Find the line holding "diamond-cubic Ge (Fd3̄m), nearest-neighbor" in the entries below. Give it again exactly, along with every line after it up to and including the line holding "4H-SiC (P6₃mc), Znᵢ".

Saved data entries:
# # # # #
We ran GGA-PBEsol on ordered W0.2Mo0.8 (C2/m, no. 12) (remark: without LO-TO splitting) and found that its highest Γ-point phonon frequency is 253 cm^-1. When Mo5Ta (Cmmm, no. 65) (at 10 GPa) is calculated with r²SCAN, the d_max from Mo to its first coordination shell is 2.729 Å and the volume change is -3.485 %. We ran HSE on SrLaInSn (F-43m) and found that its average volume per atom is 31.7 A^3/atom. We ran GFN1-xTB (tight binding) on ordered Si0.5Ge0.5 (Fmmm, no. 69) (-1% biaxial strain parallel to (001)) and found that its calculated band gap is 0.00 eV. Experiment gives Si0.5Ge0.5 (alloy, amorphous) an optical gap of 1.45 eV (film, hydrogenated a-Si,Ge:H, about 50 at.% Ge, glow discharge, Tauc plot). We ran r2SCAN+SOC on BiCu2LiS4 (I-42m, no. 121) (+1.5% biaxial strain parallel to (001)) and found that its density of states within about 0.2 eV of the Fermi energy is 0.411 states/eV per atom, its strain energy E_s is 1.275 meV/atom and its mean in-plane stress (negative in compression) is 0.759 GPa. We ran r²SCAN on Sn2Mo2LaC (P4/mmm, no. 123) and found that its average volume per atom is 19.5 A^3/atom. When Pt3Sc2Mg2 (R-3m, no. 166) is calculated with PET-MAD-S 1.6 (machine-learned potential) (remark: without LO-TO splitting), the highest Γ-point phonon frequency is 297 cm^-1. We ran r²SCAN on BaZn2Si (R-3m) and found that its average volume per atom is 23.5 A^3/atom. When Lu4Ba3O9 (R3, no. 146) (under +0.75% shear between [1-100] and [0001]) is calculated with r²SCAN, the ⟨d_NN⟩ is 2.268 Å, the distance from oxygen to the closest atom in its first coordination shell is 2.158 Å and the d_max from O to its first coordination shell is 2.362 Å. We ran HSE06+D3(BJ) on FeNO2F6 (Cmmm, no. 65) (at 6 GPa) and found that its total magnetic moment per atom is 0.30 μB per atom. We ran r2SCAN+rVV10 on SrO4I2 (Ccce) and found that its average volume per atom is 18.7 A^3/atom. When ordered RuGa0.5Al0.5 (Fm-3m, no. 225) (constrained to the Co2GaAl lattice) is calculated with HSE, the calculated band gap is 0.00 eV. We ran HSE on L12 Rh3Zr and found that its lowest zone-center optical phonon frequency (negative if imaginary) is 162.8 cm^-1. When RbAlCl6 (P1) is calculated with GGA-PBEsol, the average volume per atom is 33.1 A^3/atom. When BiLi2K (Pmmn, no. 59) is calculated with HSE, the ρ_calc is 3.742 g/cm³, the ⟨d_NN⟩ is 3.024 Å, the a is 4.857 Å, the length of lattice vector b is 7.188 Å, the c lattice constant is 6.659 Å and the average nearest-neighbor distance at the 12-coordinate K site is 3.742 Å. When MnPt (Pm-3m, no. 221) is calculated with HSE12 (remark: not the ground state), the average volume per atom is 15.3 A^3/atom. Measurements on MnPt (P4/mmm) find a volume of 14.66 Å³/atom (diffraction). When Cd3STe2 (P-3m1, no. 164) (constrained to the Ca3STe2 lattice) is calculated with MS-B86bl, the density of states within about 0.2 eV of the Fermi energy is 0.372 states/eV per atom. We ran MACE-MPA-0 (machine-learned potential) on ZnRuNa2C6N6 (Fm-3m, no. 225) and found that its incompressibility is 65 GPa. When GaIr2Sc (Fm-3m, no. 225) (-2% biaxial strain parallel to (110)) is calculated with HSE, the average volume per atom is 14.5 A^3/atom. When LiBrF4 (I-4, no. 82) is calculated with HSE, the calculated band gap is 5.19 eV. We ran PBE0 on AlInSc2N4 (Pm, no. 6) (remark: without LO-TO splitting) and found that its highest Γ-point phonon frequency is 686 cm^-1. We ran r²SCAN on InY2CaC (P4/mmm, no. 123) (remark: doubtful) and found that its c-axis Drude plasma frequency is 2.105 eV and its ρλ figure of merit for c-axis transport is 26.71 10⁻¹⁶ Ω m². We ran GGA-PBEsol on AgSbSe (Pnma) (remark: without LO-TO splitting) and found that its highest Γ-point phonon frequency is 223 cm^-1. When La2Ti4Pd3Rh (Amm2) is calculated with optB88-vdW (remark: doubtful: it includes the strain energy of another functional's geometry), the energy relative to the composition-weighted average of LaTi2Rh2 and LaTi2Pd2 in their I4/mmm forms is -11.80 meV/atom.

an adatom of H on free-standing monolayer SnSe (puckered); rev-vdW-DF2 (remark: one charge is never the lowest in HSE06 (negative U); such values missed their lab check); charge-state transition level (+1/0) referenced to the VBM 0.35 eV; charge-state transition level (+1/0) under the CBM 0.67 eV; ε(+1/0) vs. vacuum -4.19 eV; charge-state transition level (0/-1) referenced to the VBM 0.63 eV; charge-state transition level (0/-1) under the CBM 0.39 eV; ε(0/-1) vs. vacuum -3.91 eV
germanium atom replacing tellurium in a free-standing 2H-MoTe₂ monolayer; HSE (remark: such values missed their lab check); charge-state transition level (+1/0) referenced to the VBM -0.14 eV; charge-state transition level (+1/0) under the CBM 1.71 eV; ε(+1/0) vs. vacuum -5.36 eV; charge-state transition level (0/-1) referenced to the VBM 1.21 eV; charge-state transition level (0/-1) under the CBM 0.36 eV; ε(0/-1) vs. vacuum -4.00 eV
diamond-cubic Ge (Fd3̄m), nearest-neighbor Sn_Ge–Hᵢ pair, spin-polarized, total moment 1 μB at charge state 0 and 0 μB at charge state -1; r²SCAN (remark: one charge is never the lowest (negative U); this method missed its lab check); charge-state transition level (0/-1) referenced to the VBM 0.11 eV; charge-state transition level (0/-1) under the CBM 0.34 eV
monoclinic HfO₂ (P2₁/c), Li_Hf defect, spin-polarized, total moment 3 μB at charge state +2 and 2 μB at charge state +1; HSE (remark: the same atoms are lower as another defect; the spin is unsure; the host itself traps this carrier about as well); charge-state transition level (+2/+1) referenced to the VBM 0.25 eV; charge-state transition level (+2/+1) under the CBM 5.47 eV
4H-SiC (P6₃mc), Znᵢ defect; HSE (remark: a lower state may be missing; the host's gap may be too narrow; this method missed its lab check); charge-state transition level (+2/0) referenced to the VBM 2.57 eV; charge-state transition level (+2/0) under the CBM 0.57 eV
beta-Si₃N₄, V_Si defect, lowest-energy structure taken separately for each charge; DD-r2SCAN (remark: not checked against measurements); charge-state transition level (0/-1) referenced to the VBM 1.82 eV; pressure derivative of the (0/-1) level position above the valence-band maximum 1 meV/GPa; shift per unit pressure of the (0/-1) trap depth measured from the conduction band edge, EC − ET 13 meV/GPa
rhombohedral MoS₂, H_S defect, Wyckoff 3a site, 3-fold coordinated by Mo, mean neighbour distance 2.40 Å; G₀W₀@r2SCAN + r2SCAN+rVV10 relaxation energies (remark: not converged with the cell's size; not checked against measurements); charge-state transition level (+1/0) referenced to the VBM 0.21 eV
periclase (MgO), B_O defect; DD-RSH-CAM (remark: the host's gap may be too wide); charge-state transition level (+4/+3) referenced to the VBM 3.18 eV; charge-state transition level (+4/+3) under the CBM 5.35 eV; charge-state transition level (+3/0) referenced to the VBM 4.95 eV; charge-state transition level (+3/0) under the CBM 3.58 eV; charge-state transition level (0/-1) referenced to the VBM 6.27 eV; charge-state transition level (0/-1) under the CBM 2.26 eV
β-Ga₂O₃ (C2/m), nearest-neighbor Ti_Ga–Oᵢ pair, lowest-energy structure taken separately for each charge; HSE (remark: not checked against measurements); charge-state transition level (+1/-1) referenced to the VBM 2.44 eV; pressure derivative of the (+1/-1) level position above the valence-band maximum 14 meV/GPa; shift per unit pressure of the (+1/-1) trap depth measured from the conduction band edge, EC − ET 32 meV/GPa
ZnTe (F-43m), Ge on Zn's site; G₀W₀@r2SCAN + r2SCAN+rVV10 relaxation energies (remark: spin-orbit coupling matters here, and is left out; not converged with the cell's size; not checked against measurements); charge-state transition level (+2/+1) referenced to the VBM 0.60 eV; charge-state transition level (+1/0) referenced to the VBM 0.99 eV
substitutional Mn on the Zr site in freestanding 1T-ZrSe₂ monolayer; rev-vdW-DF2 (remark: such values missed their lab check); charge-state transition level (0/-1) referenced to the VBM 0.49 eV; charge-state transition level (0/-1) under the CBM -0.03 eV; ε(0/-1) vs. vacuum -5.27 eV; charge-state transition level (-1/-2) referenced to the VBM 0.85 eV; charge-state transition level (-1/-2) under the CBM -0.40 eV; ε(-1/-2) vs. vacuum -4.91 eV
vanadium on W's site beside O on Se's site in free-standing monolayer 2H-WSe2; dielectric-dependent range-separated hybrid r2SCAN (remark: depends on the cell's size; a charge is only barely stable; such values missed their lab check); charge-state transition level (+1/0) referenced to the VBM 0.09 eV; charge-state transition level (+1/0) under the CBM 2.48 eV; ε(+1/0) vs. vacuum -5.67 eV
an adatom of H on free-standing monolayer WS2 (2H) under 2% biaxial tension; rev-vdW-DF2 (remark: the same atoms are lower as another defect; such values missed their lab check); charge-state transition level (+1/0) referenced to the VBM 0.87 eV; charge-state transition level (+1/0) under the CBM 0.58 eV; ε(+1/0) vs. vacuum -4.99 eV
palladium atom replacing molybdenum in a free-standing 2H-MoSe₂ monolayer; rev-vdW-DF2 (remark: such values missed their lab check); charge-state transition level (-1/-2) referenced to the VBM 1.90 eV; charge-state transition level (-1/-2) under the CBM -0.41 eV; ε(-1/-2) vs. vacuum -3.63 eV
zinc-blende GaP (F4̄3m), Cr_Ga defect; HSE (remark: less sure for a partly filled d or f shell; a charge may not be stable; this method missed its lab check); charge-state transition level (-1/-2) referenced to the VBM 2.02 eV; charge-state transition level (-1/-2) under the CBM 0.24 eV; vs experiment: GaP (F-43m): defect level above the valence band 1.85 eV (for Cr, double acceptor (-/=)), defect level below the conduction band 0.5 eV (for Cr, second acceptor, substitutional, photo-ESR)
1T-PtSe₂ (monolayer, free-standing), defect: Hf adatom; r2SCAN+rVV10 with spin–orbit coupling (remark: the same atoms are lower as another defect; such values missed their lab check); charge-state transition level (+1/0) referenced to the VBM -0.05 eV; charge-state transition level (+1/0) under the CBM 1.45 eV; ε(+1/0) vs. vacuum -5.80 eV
# # # # #
**RESPONSE BELOW**
diamond-cubic Ge (Fd3̄m), nearest-neighbor Sn_Ge–Hᵢ pair, spin-polarized, total moment 1 μB at charge state 0 and 0 μB at charge state -1; r²SCAN (remark: one charge is never the lowest (negative U); this method missed its lab check); charge-state transition level (0/-1) referenced to the VBM 0.11 eV; charge-state transition level (0/-1) under the CBM 0.34 eV
monoclinic HfO₂ (P2₁/c), Li_Hf defect, spin-polarized, total moment 3 μB at charge state +2 and 2 μB at charge state +1; HSE (remark: the same atoms are lower as another defect; the spin is unsure; the host itself traps this carrier about as well); charge-state transition level (+2/+1) referenced to the VBM 0.25 eV; charge-state transition level (+2/+1) under the CBM 5.47 eV
4H-SiC (P6₃mc), Znᵢ defect; HSE (remark: a lower state may be missing; the host's gap may be too narrow; this method missed its lab check); charge-state transition level (+2/0) referenced to the VBM 2.57 eV; charge-state transition level (+2/0) under the CBM 0.57 eV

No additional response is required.